SECTION 230 DOES NOT SAY THAT
Equally egregious, Oldham confuses Section 230 in a manner akin to internet trolls. He notes that, because the law says that you cannot hold interactive computer services liable as if they were publishers, that means they have declared themselves not to be publishers, and therefore cannot avail themselves of the First Amendment’s protections for publishers.
This is a legalese version of the nonsense myth that Section 230 requires websites to declare themselves a “publisher” or a “platform.” The law does no such thing. But Oldham pretends it does.
Even worse, to make all this work, Oldham literally rewrites Section 230 on the fly, claiming (falsely) that it “only considers the removal of limited categories of content, like obscene, excessively violent, and similarly objectionable expression.”
This is wrong in three separate ways (actually, more, but I’ll just cover the most egregious three).
First, he leaves out that Section 230 explicitly states that it protects removals based on what the provider considers to be objectionable, not the state. That is, it makes it clear that the site itself gets the editorial discretion. Second, he limits the full list of content that is described (which goes way beyond obscene and excessively violent) and leaves out that it makes clear these removals are protected even if such content may be “constitutionally protected.” And third, most egregiously, he rewrites the law to say “similarly objectionable” (suggesting it must be similar to other items in the list) when the law actually says “otherwise objectionable.” The combination of “the provider considers” and “otherwise objectionable” has always made it clear that the sites (not the government) have the leeway to decide.
“This is a legalese version of the nonsense myth that Section 230 requires websites to declare themselves a ‘publisher’ or a ‘platform.’ The law does no such thing.”
Oldham literally needed to rewrite the law to pretend otherwise. And I’m pretty sure that the judicial branch is not supposed to rewrite laws to pretend they say something they don’t.
Based on all of these (and many more!) mistakes, Oldham gets to pretend that the First Amendment does not apply to editorial discretion (it does). He pretends that social media sites’ reputations are not tied up in what is posted on their sites (they are, as made clear by Bob Iger’s recent admission that Disney decided to not buy Twitter because of all the “hate speech” which would hurt Disney’s brand). Oldham insists that Nazi and terrorist content on sites is merely a “hypothetical” problem, rather than something sites deal with every day (again, belied by both reality and Iger’s comments). And he pretends the First Amendment can bind private companies.
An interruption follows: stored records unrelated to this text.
These calculated values have been blurred a little, so none is exact.

Using approximate r²SCAN (VASP, on a learned potential's structure, cutoff ev: 450, mesh ang: 32), we find that the segregation energy normalized by the number of defects for a Σ5 twist (100) grain boundary in Cu with S in hole 3 and its tight atom taken out is -1.0 eV.
Note on a 4-fold supercell of the Σ11(113) copper grain boundary with carbon in interstice 2 and sulfur replacing the host atom at the spacious site: segregation energy normalized by the number of defects with approximate r2SCAN is about -0.28 eV.
Going by approximate r²SCAN (VASP, on a learned potential's structure, cutoff ev: 450, mesh ang: 32), the segregation energy normalized by the number of defects for Ir Σ5(210) GB (×2 cell) + Si_i (site 1) + B_i (site 2) should be about -1.1 eV.
In the case of a Σ11(113) GB in Mo with interstitial C at site 2, the segregation energy normalized by the number of defects from approximate r²SCAN (VASP, on a learned potential's structure, grain ang: 15, mesh ang: 32, relaxed ang: 10) is about -2.6 eV.
Result for a Σ13(320) grain boundary in Mo with S in hole 1 and C in hole 2, approximate r2SCAN level, segregation energy normalized by the number of defects: -2.32 eV.
The table lists the approximate r2SCAN segregation energy normalized by the number of defects for a Σ27(115) grain boundary in Cu with C at interstitial site 1 in a 2-fold supercell as about -1.17 eV.
Modelling a Ru (10-15) grain boundary with interstitial C at sites 1 and 3 and substitutional O at the tight site with approximate r²SCAN (Ansatz, on a learned potential's structure, grain ang: 15, mesh ang: 48, relaxed ang: 10), one finds that the segregation energy normalized by the number of defects is -1.5 eV.
The approximate r²SCAN (Ansatz, on a learned potential's structure, mesh ang: 32) segregation energy normalized by the number of defects for the Mo Σ3(111) GB with two S interstitials (sites 1 and 3) is about -2.63 eV.
Evaluating the segregation energy normalized by the number of defects for a Σ5(310) grain boundary in Ir with Cl for its roomy atom with approximate r²SCAN (Ansatz, on a learned potential's structure, mesh ang: 32) gives -3.0 eV.
If you need the segregation energy normalized by the number of defects for a Σ11(113) GB in copper with a monovacancy at the compressed site in a 2-fold simulation cell, approximate r²SCAN (Ansatz, on a learned potential's structure, mesh ang: 45) gives about 0.19 eV.
The approximate LDA (Quantum ESPRESSO, on a learned potential's structure, mesh ang: 32) prediction for the segregation energy normalized by the number of defects of a Σ19(331) grain boundary in Cu with S for its tight atom is -0.6 eV.

Estimated by a model fitted to DFT

4H-SiC in P63mc, hexagonal, substitutional vanadium impurity at the C site complexed with a substitutional Ti impurity at the Si site
functional: ML-predicted HSE
remark: shallow levels aren't counted
acceptor level (0/−) below Ec: 0.54 eV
Machine-learning estimates, not calculations

With ML-estimated HSE06, we obtain for the Cd_Y-Cu_i complex in cubic Y2O3 (Ia-3) (remark: shallow levels aren't counted) a location of ε(+1/0) above the valence band edge of 2.56 eV.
Estimates for ideal, clean interfaces

film of hexagonal V<sub>2</sub>AlC(0001) on rhombohedral Ba<sub>3</sub>P<sub>2</sub>O<sub>8</sub>(0001)
functional: surrogate r2SCAN+rVV10
remark: this method failed a lab check: work of separation
work of separation: 0.73 J m⁻²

Machine-learning estimates, not calculations

compound  space group  system  functional  remark  result
c-Si  -  substitutional Au on the Si site in the first coordination shell of an interstitial Cl atom  ML-HSE06  -  binding energy (positive if they attract) (Fermi level at mid-gap) 1.14 eV
sapphire (Al2O3)  -  complex of silicon at an aluminum site and interstitial copper  ML-predicted HSE06  shallow levels aren't counted  transition level above valence band (0/-2) 7.22 eV
WS2  P63/mmc  mobile interstitial Mo in the 0 charge state, bulk 2H  ML-estimated r2SCAN  -  migration energy 1.46 eV
diamond-cubic Ge  Fd-3m  Cl on Ge's site next to Ru on Ge's site  ML-estimated HSE06  shallow levels aren't counted  thermodynamic charge transition level (+1/0) from the valence band 0.57 eV
tetragonal SrTiO3  I4/mcm  nearest-neighbor pair of a cobalt atom at an interstitial site and substitutional antimony on the strontium sublattice  ML-predicted HSE06  shallow levels aren't counted  transition level below conduction band (+3/+2) 1.4 eV
bixbyite In2O3  Ia-3  W on the In site paired with a W_In substitution  ML-HSE06  -  binding energy (attraction positive) for W_In(+3) + W_In(+3) + 2 e⁻ → W_In–W_In(+4) -0.97 eV
monoclinic ZrO2  -  Y-on-Zr substitution paired with the Ag-on-Zr substitution at nearest-neighbour distance  ML-predicted HSE06  -  neutral complex dissociation energy 0.9 eV
3C-SiC  -  Sc_C bound to a nearest-neighbour C vacancy in charge state -1  ML-r2SCAN  -  migration barrier 4.82 eV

Calculated results with some random noise added

Task: estimate the approximate HSE result for B on Ge's site next to Si on Ge's site in diamond-cubic Ge (space group Fd-3m).
Answer: pair binding energy for n-type limit, E$_{F}$ = E$_{c}$ (energy cost of separating the pair) -0.23 eV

Rough figures, taken from calculations and perturbed at random

Compound & Symmetry & Case & Functional & Remark & Result \\
\hline
cubic BAs & F-43m & As on B's site next to Be on B's site & approximate HSE06 & - & Eb (neutral pair from neutral constituents, positive if bound) 2 eV \\
diamond-cubic germanium & Fd3̄m & tin–aluminum defect pair (SnGe–AlGe) & approximate HSE06 & - & Eb (Fermi level at the valence band maximum, positive if bound) -0.44 eV \\
wurtzite gallium(III) nitride & P6₃mc & calcium–boron defect pair (CaGa–BGa) & approximate HSE06 & - & Eb ((B(Ga)-Ca(Ga))⁰ from B(Ga)⁰ + Ca(Ga)⁰, positive if bound) 1.11 eV \\
monoclinic hafnium dioxide & P2₁/c & tin–barium defect pair (SnHf–BaHf) & approximate HSE06 & the host may rearrange around Ba_Hf–Sn_Hf(+1); a lower state of Ba_Hf–Sn_Hf(+1) may be missing; the host may rearrange around Ba_Hf(+1); a lower state of Ba_Hf(+1) may be missing & Eb ((Ba(Hf)-Sn(Hf))⁺ from Ba(Hf)⁺ + Sn(Hf)⁰, positive if bound) 0.93 eV \\
indium gallium zinc oxide & P2/m & fluorine–magnesium defect pair (Fᵢ–Mg(Zn)), chemically ordered alloy & approximate HSE06 & Mg_Zn–F_i(+1) can rearrange into a lower defect; Mg_Zn–F_i can rearrange into a lower defect; the host may rearrange around Mg_Zn–F_i(+1); F_i(+1) can rearrange into a lower defect; F_i can rearrange into a lower defect & Eb ((Mg(Zn)-Fᵢ)⁺ from Mg(Zn)⁰ + Fᵢ⁺, positive if bound) 0.12 eV \\
BN & F-43m & C on B's site next to S on N's site & approximate HSE06 & C_B–S_N(-2) can rearrange into a lower defect; C_B–S_N(-2) has rearranged away from the named sites; C_B–S_N can rearrange into a lower defect & Eb ((C(B)-S(N))²⁻ from C(B)⁻ + S(N)⁺ + 2 e⁻, positive if bound) 2.02 eV \\
ZnTe & F-43m & Al on Zn's site next to Cl on Te's site & approximate HSE06 & the host may rearrange around Al_Zn–Cl_Te(0); Al_Zn–Cl_Te can rearrange into a lower defect; the host may rearrange around Cl_Te(-1) & Eb ((Al(Zn)-Cl(Te))⁰ from Al(Zn)⁺ + Cl(Te)⁻, positive if bound) 0.44 eV \\
quartz (silicon dioxide) & P3₂21 & sodium–hafnium defect pair (Naᵢ–Hf(Si)) & approximate HSE06 & - & Eb (neutral pair from neutral constituents, positive if bound) 0.66 eV \\
β-gallia & - & magnesium–carbon defect pair (MgGa–CO) & approximate HSE06 & - & Eb ((C(O)-Mg(Ga))⁰ from C(O)⁺ + Mg(Ga)⁻, positive if bound) 0.3 eV \\
disilicon dinitride oxide & Cmc2₁ & fluorine–boron defect pair (FO–BSi) & approximate HSE06 & - & Eb ((B(Si)-F(O))⁰ from B(Si)⁻ + F(O)⁺, positive if bound) 2.88 eV \\
HfSiO4 & I41/amd & Al on Si's site next to Al on Si's site & approximate HSE06 & - & Eb ((Al(Si)-Al(Si))²⁻ from Al(Si)⁻ + Al(Si)⁻, positive if bound) 0.05 eV \\
2H-tungsten(IV) selenide & - & vacancy–oxygen defect pair (VW–OSe) & approximate HSE06 & - & Eb (Fermi level at the valence band maximum, positive if bound) 0.74 eV \\
rutile (titania) & - & niobium–gallium defect pair (NbTi–GaTi) & approximate HSE06 & sensitive to the host's soft mode & Eb ((Ga(Ti)-Nb(Ti))⁻ from Ga(Ti)⁻ + Nb(Ti)⁰, positive if bound) 0.44 eV \\
ZB gallium(III) arsenide & - & vacancy–sulfur defect pair (VAs–SAs) & approximate HSE06 & S_As–v_As(-1) can rearrange into a lower defect; the host may rearrange around S_As–v_As(-1); S_As–v_As can rearrange into a lower defect; v_As can rearrange into a lower defect & Eb ((S(As)-V(As))⁻ from S(As)⁺ + V(As)⁻ + e⁻, positive if bound) 0.6 eV \\
hafnium zirconate & Pc & hydrogen–yttrium defect pair (Hᵢ–Y(Zr)), chemically ordered alloy & approximate HSE06 & - & Eb (neutral pair from neutral constituents, positive if bound) 4.98 eV \\
monoclinic zirconium oxide & P2₁/c & titanium–carbon defect pair (TiZr–CO) & approximate HSE06 & - & Eb ((C(O)-Ti(Zr))²⁻ from C(O)²⁻ + Ti(Zr)⁰, positive if bound) 0.32 eV \\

It goes against a century’s worth of First Amendment precedent. It goes against decades’ worth of (mainly conservative) jurisprudence regarding the First Amendment rights of corporations. It selectively rewrites inconvenient laws.
But hey, it might let Texas force Twitter to return Donald Trump’s account, so who cares about all that?
In all likelihood, the Supreme Court will need to review this ruling (perhaps in combination with Florida’s appeal). Justices Clarence Thomas and Samuel Alito have been making noise about how they view content moderation similarly (even if this means both justices need to completely ignore multiple previous opinions they’ve signed onto). It’s unclear how the rest of the Court will rule.
Justice Kavanaugh is likely the key vote, as his ruling in Halleck is so clearly on point, and so recent, he’d need to reverse nearly everything he wrote just a few years ago to embrace this 5th Circuit interpretation.
A few years ago that would have been seen as impossible. But so too would have been a conservative, Federalist Society judge in the 5th Circuit deciding that private companies have no editorial discretion and that the state can compel them to host content they wish not to associate with.